A&E is now facing foreclosure on a portfolio of 31 properties after it defaulted on its mortgage and its lender sued for the full balance in January. Eisenberg said the company has continued making loan payments and is “confident this will be resolved in short order.”

“This does not affect the operations of our properties, and we continue to maintain the highest standards for our residents,” he said.

Trouble in Queens

Last week, Gothamist visited one of the four Queens buildings subject to a city lawsuit against Eisenberg and A&E on 34th Street in Astoria. Inside the bathroom of one apartment, water dripped from a hole in the swollen ceiling. A waterlogged wall in the same bathroom squished when pressed. Tenants in the apartment said they did not want to be named in a story out of fear of retaliation from the management company.

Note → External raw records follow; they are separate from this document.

# Approximate values from a learned model for known or invented materials

When amorphous Zn–In–Hf–O (18.8 at.% Zn, 12.5 at.% In, 10.4 at.% Hf and 58.3 at.% O) is calculated with ML-r2SCAN+rVV10 (remark: a learned potential made the glass), the density is 7.16 g/cm3. We ran ML-r2SCAN+rVV10 on Zn₇₃K₂₇ metallic glass (remark: a learned potential made the glass) and found that its density is 4.30 g/cm3. We ran ML-r2SCAN on amorphous Ni73B22Si5 (remark: a learned potential made the glass) and found that its density is 8.13 g/cm3. We ran ML-r2SCAN on amorphous NiSiP (atomic ratio Ni:Si:P = 44:29:27) (remark: a learned potential made the glass) and found that its density is 5.24 g/cm3. We ran ML-r2SCAN+rVV10 on amorphous Ti83Nb17 oxide (remark: a learned potential made the glass) and found that its density is 4.08 g/cm3. When amorphous Si–Al–K–O (24.1 at.% Si, 8.2 at.% Al, 4.8 at.% K and 62.9 at.% O) is calculated with ML-r2SCAN+rVV10 (remark: a learned potential made the glass), the density is 2.27 g/cm3. We ran ML-r2SCAN+rVV10 on amorphous Hf–Ti–Y–O (20.4 at.% Hf, 9.8 at.% Ti, 3.7 at.% Y and 66 at.% O) (remark: a learned potential made the glass) and found that its density is 7.56 g/cm3. We ran ML-r2SCAN on amorphous La43Ti57 (remark: a learned potential made the glass) and found that its density is 5.63 g/cm3. We ran ML-r2SCAN+rVV10 on amorphous SiAsS (atomic ratio Si:As:S = 12:57:31) (remark: a learned potential made the glass) and found that its density is 3.50 g/cm3. We ran ML-r2SCAN on amorphous FeZrAl (atomic ratio Fe:Zr:Al = 56:25:19) (remark: a learned potential made the glass) and found that its density is 6.46 g/cm3. We ran ML-r2SCAN+rVV10 on amorphous Al–Zr–Hf–Y–O–N (25.2 at.% Al, 11.1 at.% Zr, 4.3 at.% Hf, 2.1 at.% Y, 28.7 at.% O and 28.7 at.% N) (remark: a learned potential made the glass) and found that its density is 4.80 g/cm3. When amorphous CoP (atomic ratio Co:P = 95:5) is calculated with ML-r2SCAN (remark: a learned potential made the glass), the density is 8.71 g/cm3. When amorphous NiSi (atomic ratio Ni:Si = 49:51) is calculated with ML-r2SCAN (remark: a learned potential made the glass), the density is 5.99 g/cm3. When amorphous CaCuTi (atomic ratio Ca:Cu:Ti = 43:30:27) is calculated with ML-r2SCAN (remark: a learned potential made the glass), the density is 3.17 g/cm3. When amorphous Ni3CoB is calculated with ML-r2SCAN (remark: a learned potential made the glass), the density is 8.43 g/cm3. When amorphous Mg–Zn–In–O (20.7 at.% Mg, 14.6 at.% Zn, 11.8 at.% In and 52.9 at.% O) is calculated with ML-r2SCAN+rVV10 (remark: a learned potential made the glass), the density is 4.96 g/cm3. We ran ML-r2SCAN+rVV10 on amorphous InGaTe (atomic ratio In:Ga:Te = 38:20:42) (remark: a learned potential made the glass) and found that its density is 5.86 g/cm3. When amorphous GaGeAsSe (atomic ratio Ga:Ge:As:Se = 20:18:19:43) is calculated with ML-r2SCAN+rVV10 (remark: a learned potential made the glass), the density is 4.80 g/cm3. When amorphous NbZrB (atomic ratio Nb:Zr:B = 37:13:50) is calculated with ML-r2SCAN (remark: a learned potential made the glass), the density is 6.85 g/cm3. When amorphous La–Si–Ti–O (19.4 at.% La, 15 at.% Si, 2.2 at.% Ti and 63.4 at.% O) is calculated with ML-r2SCAN+rVV10 (remark: a learned potential made the glass), the density is 4.86 g/cm3. When amorphous Ge45Ti31Si24 oxide is calculated with ML-r2SCAN+rVV10 (remark: a learned potential made the glass), the density is 3.29 g/cm3. When amorphous B–Sr–O (27.6 at.% B, 15.5 at.% Sr and 56.9 at.% O) is calculated with ML-r2SCAN+rVV10 (remark: a learned potential made the glass), the density is 3.30 g/cm3. When amorphous Ta–Nb–La–O (22.6 at.% Ta, 4.9 at.% Nb, 1.4 at.% La and 71 at.% O) is calculated with ML-r2SCAN+rVV10 (remark: a learned potential made the glass), the density is 6.87 g/cm3. We ran ML-r2SCAN+rVV10 on amorphous La–Hf–Si–Ti–O (23.9 at.% La, 7.1 at.% Hf, 4.9 at.% Si, 1.5 at.% Ti and 62.7 at.% O) (remark: a learned potential made the glass) and found that its density is 6.37 g/cm3.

1. Au2CdFeS3Te (11-1) surface (Cm, #8): an ML model of the study of adsorption in HSE06+D4 (starting from r2SCAN+rVV10's structures) energy of adsorption of CO from the D4-corrected HSE06 hybrid functional -0.6 eV
2. TmGa(BO3)2 (R-3), (10-14) surface: ML-RPBE DFT-RPBE adsorption energy E_ads of O 3.0 eV
3. spinel O4V2Zn (100) surface: ML-RPBE E_ads of OH (RPBE) -1.1 eV
4. CeN2Zn (11-20) surface (P3m1, #156): an ML model of the study of adsorption in HSE06 (starting from r2SCAN+rVV10's structures) O adsorption energy (HSE06) 1.2 eV
5. As4Be2Ca5Te (103) surface (I-42d, #122): ML-r2SCAN r²SCAN adsorption energy of H 0.1 eV
6. CdSnAs2 (cadmium tin arsenide) (I-42d, #122), (100) surface: an ML model of the study of adsorption in HSE06+D4 (starting from r2SCAN's structures) energy of adsorption of CO from the D4-corrected HSE06 hybrid functional -0.3 eV
7. Ba3Ca2Ag2 (C2/m), (001) surface: ML-RPBE E_ads of CO (RPBE) -0.9 eV
8. Ir7Zn (111) surface (Fm-3m, #225): ML-r2SCAN r²SCAN adsorption energy of H2O -0.6 eV
9. Au4CuNi3 (201) surface (P4/mmm, #123): ML-RPBE DFT-RPBE adsorption energy E_ads of N 0.5 eV
10. Ba3GeS5 (110) surface (I4/mcm, #140): an ML model of the study of adsorption in HSE06+D4 (starting from r2SCAN+rVV10's structures) E_ads(O) from HSE06+D4 1.1 eV
11. Ca3ScAlIn2N6 (P21/c), (11-1) surface: an ML model of the study of adsorption in HSE06+D4 (starting from r2SCAN's structures) E_ads(H) from HSE06+D4 -1.0 eV
12. B2FeV (140) surface (Pca21, #29): an ML model of the study of adsorption in HSE06+D4 (starting from r2SCAN's structures) E_ads(S) from HSE06+D4 -2.4 eV
13. AgNb6Ta (100) surface (Pm-3, #200): an ML model of the study of adsorption in HSE06 (starting from r2SCAN's structures) CO adsorption energy (HSE06) -3.0 eV
14. FeMoP (001) surface (Pnma, #62): ML-RPBE DFT-RPBE adsorption energy E_ads of N -1.1 eV
15. CrB-type nickel monoboride (010) surface: ML-r2SCAN r²SCAN adsorption energy of H -0.2 eV
16. VFe3Al2 (P-3m1), (11-20) surface: ML-RPBE DFT-RPBE adsorption energy E_ads of O -1.3 eV
17. CrHfTe4 (001) surface (P2/m, #10): ML-r2SCAN r²SCAN adsorption energy of O 1.2 eV
18. IrNb3 (Fm-3m), (110) surface: ML-BEEF-vdW, on RPBE's structures ΔE_ads of O* (DFT, BEEF-vdW) -2.3 eV
19. AgTcO4 (silver pertechnetate) (I41/a, #88), (001) surface: an ML model of the study of adsorption in HSE06+D4 (starting from r2SCAN's structures) energy of adsorption of OH from the D4-corrected HSE06 hybrid functional 2.4 eV
20. GaNi4Pt4 (301) surface (I4/mmm, #139): ML-RPBE DFT-RPBE adsorption energy E_ads of O 0.6 eV
21. N4O2Sc4Zr (11-2) surface (C2/m, #12): ML-r2SCAN r²SCAN adsorption energy of H -0.3 eV
22. BCrW (210) surface (Pnma, #62): an ML model of the study of adsorption in HSE06+D4 (starting from r2SCAN's structures) E_ads(H) from HSE06+D4 -1.2 eV
23. AuRh2Te4 (100) surface (Fd-3m, #227): ML-RPBE DFT-RPBE adsorption energy E_ads of H 0.0 eV
24. Hf6N (10-11) surface (R-3, #148): ML-RPBE DFT-RPBE adsorption energy E_ads of S -3.6 eV
25. La5Se7 (1-11) surface (P-1, #2): an ML model of the study of adsorption in HSE06+D4 (starting from r2SCAN's structures) energy of adsorption of H2O from the D4-corrected HSE06 hybrid functional -1.0 eV
26. Co3Rh5 (C2/c), (20-1) surface: ML-RPBE DFT-RPBE adsorption energy E_ads of O 0.3 eV
27. AlFe2W (115) surface (P4/mmm, #123): an ML model of the study of adsorption in HSE06+D4 (starting from r2SCAN's structures) E_ads(H) from HSE06+D4 -1.0 eV
28. Cd3InO (111) surface (Pm-3m, #221): ML-RPBE DFT-RPBE adsorption energy E_ads of H 0.1 eV
29. As4HfPd4Sc3 (0001) surface (P-3m1, #164): ML-RPBE DFT-RPBE adsorption energy E_ads of Cl -0.3 eV
30. C3Mo6Sb2Zn (130) surface (Cmcm, #63): an ML model of the study of adsorption in HSE06+D4 (starting from r2SCAN's structures) E_ads(H) from HSE06+D4 -0.8 eV
31. Sc2WC3 (C2/m), (11-3) surface: an ML model of the study of adsorption in HSE06 (starting from r2SCAN's structures) CO adsorption energy (HSE06) -1.4 eV
32. B3FeW3 (111) surface (Cmcm, #63): an ML model of the study of adsorption in HSE06+D4 (starting from r2SCAN's structures) E_ads(O) from HSE06+D4 -1.4 eV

The building now has 78 open violations, according to city records — including mold blooms, roach infestations and broken floors. That’s down from 410 when the city first sued A&E and Eisenberg last August. A notice posted in the building’s lobby indicates the property entered the city’s Alternate Enforcement Program in March, subjecting the owner to increased monitoring and penalties for failing to complete necessary repairs.

The four Queens buildings owned by A&E accounted for a total of 1,578 open violations when HPD sued in August, according to the lawsuits. That number is down to 506 as of May 5, according to a review of building data on the agency’s website.

Despite the improvements, city attorney Bryan Daly wrote in a letter to A&E’s lawyer in February that “A&E’s conduct puts tenants at risk, puts our agency in an extremely difficult position and increases costs for New York City taxpayers.”

The company’s attorneys countered that A&E is addressing the violations and complying with the terms of the city’s enforcement program. They have asked a judge to remove Eisenberg from the lawsuits.

Previously, Eisenberg tried to go through backchannels to negotiate with city officials, including Carrión, who was then serving as the city’s housing commissioner, according to emails entered into the court record. HPD’s head of litigation rebuffed the negotiation attempt, the emails show.

‘It’s gross’

Cuomo has also received support from Progressive Management, another company the city sued last month. In this case, a housing inspector found the heat wasn’t working at a 36-unit apartment building the company runs in Bedford Stuyvesant and could not access the building boiler. The company did not respond to requests for comment.

Less than three weeks after the lawsuit was filed, Progressive Management gave $25,000 to “Fix the City.”

Tenant organizers say they worry the political contributions could undermine their own efforts to achieve safer housing.

“Big real estate is taking advantage of these tenants and they’re trying to game the system yet again,” said Gabriel Flores, an organizer with the nonprofit Goddard Riverside. “I think it’s gross.”